With about 60 employees total, the company uses a manual processing approach, handling a wide variety of devices, even handling clients’ office furniture. For physical destruction of data-bearing devices, R2 Corporation uses both a truck-mounted and a fixed in-house shredder. For data-wiping hard drives, the company uses software from Extreme Protocol Solutions (EPS).
The company’s clients include large corporations, including major OEMs. Services offered include auditing, testing, repair, data wiping and data destruction, asset management, remarketing and environmental services. The company has mechanics on staff for soldering and repairing ball grid arrays.
“We are engineering-certified to evaluate and repair parts to OEM refurbished standards,” according to the company. And soon, the company will acquire a paint booth for refurbishing scratched plastic surfaces.
“There are companies that focus on the ITAD arena for resale, companies that focus on repair, companies that focus on recycling,” company leaders wrote. “What R2 Corporation provides for its clients is a complete 360-degree solution for managing electronics and electronics waste.”
More than a year ago, when Hurricane Harvey struck Texas, R2 Corporation also provided comprehensive help to those in need. At the time, it was still new in town. The company signed a lease for its Houston space in July 2017 and was scheduled to begin processing on Sept. 4, 2017. But the hurricane made landfall in late August.
According to the Houston Chronicle, Robert Erwin, vice president of business development for R2 Corporation, had borrowed a boat so he could rescue people trapped by the rising floodwaters. While doing so, he got to know members of the Harris County Sheriff’s Office and told them about his available warehouse space. The sheriff’s office then began directing out-of-town first responders to R2 Corporation’s warehouse for housing and boat storage. A vendor donated fuel for their use.
Later, the firm offered the 81,000-square-foot space to local chapters of the International Brotherhood of Teamsters, who used it to bring in and distribute relief supplies. Other groups using the space during the relief efforts included Houston Mayor Sylvester Turner’s office, Unicef and the National Association of Christian Churches (NACC).
Erwin and Steve Coffman, operations and inventory manager, were the two key staff members during the relief work.
But Mother Nature wasn’t done wreaking havoc, and R2 Corporation wasn’t done helping.
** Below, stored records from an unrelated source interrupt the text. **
Relaxed structures from a DFT study of Cl on Se's site in free-standing monolayer 2H-WSe2

They can include metastable forms and reference structures, such as a clean host or a free molecule. Learned potentials proposed many of the starting structures, and made any amorphous part.

A slab (ClSe161W81, charge +1), relaxed in r2SCAN+rVV10:
243
Lattice="29.6926 0 0 -14.8463 25.7145 0 0 0 19" pbc="T T F"
Se 0 1.905 7.824
Se 3.3 1.917 7.826
Se 6.598 1.91 7.837
Se 9.897 1.907 7.84
Se 13.197 1.907 7.841
Se 16.496 1.907 7.841
Se 19.795 1.908 7.84
Se 23.095 1.909 7.838
Se 26.393 1.917 7.827
Se -1.66 4.757 7.826
Se 1.66 4.758 7.826
Se 4.952 4.765 7.84
Se 8.25 4.765 7.841
Se 11.548 4.764 7.842
Se 14.846 4.764 7.843
Se 18.144 4.764 7.842
Se 21.442 4.765 7.841
Se 24.74 4.764 7.84
Se -3.303 7.617 7.838
Se 0 7.613 7.837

On Sept. 20, Hurricane Maria stuck and devastated Puerto Rico. In response, R2 Corporation gathered emergency supplies for island residents, loading up two Boeing 767s, one 747 and one McDonnell Douglas MD-11.
The aircraft took the supplies to the U.S. territory.
For about two months, the R2 warehouse was a hive of activity, with people working 12 or more hours per day, seven days a week. For the company’s efforts, Mayor Turner and the City of Houston proclaimed Dec. 14 “R2 Corporation Day.”